The nation’s competition tsar has highlighted shortcomings with the proposed grocery industry code intended to limit unfair practices and establish clear conduct guidelines in the sector.
Head of the Australian Competition and Consumer Commission, Rod Sims, said the code would be more effective if retailers and suppliers were not granted the option of “contracting out” out of its provisions.
“This raises an issue of whether the code will address the problems which industry has identified if norms of conduct in the code are able to be traded away, rather than always enforceable,” Mr Sims said.
The voluntary code was agreed to by supermarket giants Coles and Woolworths, suppliers and the Australian Food and Grocery Council (AFGC) in November 2013 and sought to establish a number of guidelines to govern relations between retailers and suppliers.

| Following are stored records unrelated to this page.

| Formula | Symmetry | System | lab value | Functional | Remark | Result |
|---|---|---|---|---|---|---|
| Mn-Fe-Zn-Al compound Mn₃FeZn₂Al₂ | Fmmm, orthorhombic | - | - | r2SCAN-L | doubtful: it includes the strain energy of another functional's geometry | mixing enthalpy with respect to P4/mmm Fe₂ZnAl and P4/mmm Mn₂ZnAl -9.650 meV atom⁻¹ |
| TlCuHfS₃ (thallium copper hafnium sulfide) | Cmcm, orthorhombic | (110) face, 10.6 Å film | - | sX-LDA | - | calculated Eg 1.71 eV |
| Ca₂SnS₄ (calcium tin sulfide) | Pbam, orthorhombic | (100) face, 7.0 Å film | - | r2SCAN+D3(BJ) | - | E_vac − E_VBM 5.50 eV |
| V-Mo compound VMo₃ | Immm, orthorhombic | (010) face, 8.7 Å film | - | r2SCAN | - | E_vac − EF 4.62 eV |
| Cr6Rh5Pt | Immm | (001) surface, 16.7 Å film | - | r2SCAN | - | calculated Eg 0.00 eV |
| Ag₃O₂ (silver oxide) | R3̄m, rhombohedral | - | - | r2SCAN | - | DOS within ~0.4 eV of EF 0.541 states/eV per atom |
| Ca-Au-Ag-Al compound CaAu₂AgAl₂ | P3̄m1, trigonal | - | - | MACE-MPA-0 (machine-learned potential) | without LO-TO splitting | highest phonon wavenumber at q = 0 (without LO–TO splitting) 250 cm^-1 |
| Rb2NaAs | P63/mmc | (10-10) surface, 9.3 Å film | - | LDA | doubtful: it includes the strain energy of another functional's geometry | E_surf 0.41 J/m2 |
| ditantalum silicide (Ta₂Si) | I4/mcm, tetragonal | Lu replacing Ta, 1 in 16 | - | HSE06 | - | DOS within ~0.4 eV of EF 0.438 states/eV per atom |
| LaBiTe (lanthanum bismuth telluride) | Pnma, orthorhombic | (100) face, 4.0 Å film | - | r2SCAN | - | E_surf 0.89 J/m2 |
| RuIrO₄ (ruthenium iridium oxide) | Cmmm, orthorhombic | (010) face, 9.5 Å film | - | LDA (VWN) | - | calculated Eg 0.00 eV |
| Fe₃Ge (iron germanide) | Fm3̄m, cubic | Pt replacing Fe (next to 8 Fe), 8.33% Pt | - | TM | - | DOS within ~0.4 eV of EF 0.920 states/eV per atom; DOS spin polarization near EF -28.51 %; net spin magnetic moment per cell 21.73 Bohr magnetons; maximum local spin moment 2.472 Bohr magnetons |
| Al₃PAs₂(101̄0) | P6₃mc, hexagonal | 6.9 Å film | - | HSE06 | - | E_surf 0.74 J/m2 |
| Sc2HfIr9 | P4/mmm | - | - | r2SCAN | - | DOS within ~0.4 eV of EF 0.843 states/eV per atom |
| Mg4NbPd5 | P4/mmm | (110) surface, 8.3 Å film | - | PET-MAD-S 1.6 (machine-learned potential) | - | E_surf 1.42 J/m2 |
| Ir-Pd compound IrPd₅ | P6̄m2, hexagonal | Pt replacing Pd (site 2 of 3), 1 in 45 | - | r2SCAN | - | substitution energy E_sub -0.08 eV |
| CaNi₂P₄ (calcium nickel phosphide) | Fddd, orthorhombic | (100) face, 3.8 Å film | - | PBEsol+DMFT | - | largest screened d-shell local moment in the paramagnetic phase 0.060 Bohr magnetons; largest instantaneous d-shell magnetic moment 1.028 Bohr magnetons |
| Ti-Co-Ni-Al compound TiCoNi₄Al₄ | Cm, monoclinic | (010) face, 8.1 Å film | - | PBEsol | - | E_vac − EF 4.73 eV |
| Mg₂Cd₄S₅Se | Cm, monoclinic | Mn replacing Cd (site 2 of 4), 1 in 12 | - | r2SCAN | - | unit cell dimension a 15.21 Å; b lattice parameter 4.140 Å; unit cell dimension c 9.804 Å; mean dopant-site bond length (CN = 4) 2.467 Å; volume change per atom -0.767 % |
| Ca2BiO4 | Fd-3m | neutral O vacancy, 56-atom cell | - | PBEsol | doubtful: the cell isn't fully relaxed | DOS within ~0.4 eV of EF 0.305 states/eV per atom |
| Cs₂NaErF₆ (cesium sodium erbium fluoride) | I4/mmm, tetragonal | Rb replacing Cs, 1 in 6 | - | HSE06 | not the ground state; doubtful: the cell isn't fully relaxed | calculated largest spacing between adjacent energy levels near the Fermi level 7.557 eV; calculated E_LUMO − E_HOMO 7.557 eV; net spin magnetic moment per cell 9 Bohr magnetons; maximum local spin moment 2.961 Bohr magnetons |
| Sn₃Ge₃Si₅C | Cm, monoclinic | - | - | PBEsol | - | volume 22.0 Å^3/atom |
| Au-Cu-Sn-Bi compound Au₂Cu₂Sn₃Bi | P3m1, trigonal | neutral Sn antisite on the Au site (next to 3 Bi, 2 Cu and 3 Sn), 32-atom cell, from the pure elements | - | PBEsol | - | E_f 0.84 eV |
| MgZnO₂ (magnesium zinc oxide) | C222, orthorhombic | neutral Mg vacancy (site 2 of 2), 24-atom cell | Mg0.5Zn0.5O (alloy): band gap = 4.5 eV (film) | LAK | - | calculated largest spacing between adjacent energy levels near the Fermi level 1.898 eV; calculated E_LUMO − E_HOMO 0.278 eV |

While the ACCC is pushing for the terms of the code to be legally enforceable, Coles and Woolworths are concerned it might be interpreted too strictly and hamper their ability to negotiate side-deals.
Mr Sims concerns go to the issue of Coles and Woolworths leveraging their influence to force smaller suppliers to trade away the protections contained in the code.
Speaking at the Australian Food and Grocery Council’s Industry Leaders Forum in Canberra, Mr Sims warned against the code being watered down and losing its meaning.
He also backed the recent draft competition report conducted by Professor Ian Harper and said that the food and grocery sector stood to benefit from a number of proposals contained in the document.
“On road infrastructure provision and pricing, we support the panel’s recommendation on introducing cost-reflective road pricing linked to road construction, maintenance and safety,” Mr Sims said. “Importantly, more effective road user charges can be offset by lower fuel taxes which currently account for one quarter of fuel prices.
“The ACCC also welcomes the draft recommendations to deep competition in liner and coastal shipping services. This will also reduce your production costs.”
Master Grocers Australia chief executive Jos de Bruin told Dynamic Business that any industry code needed to be both mandatory and enforceable.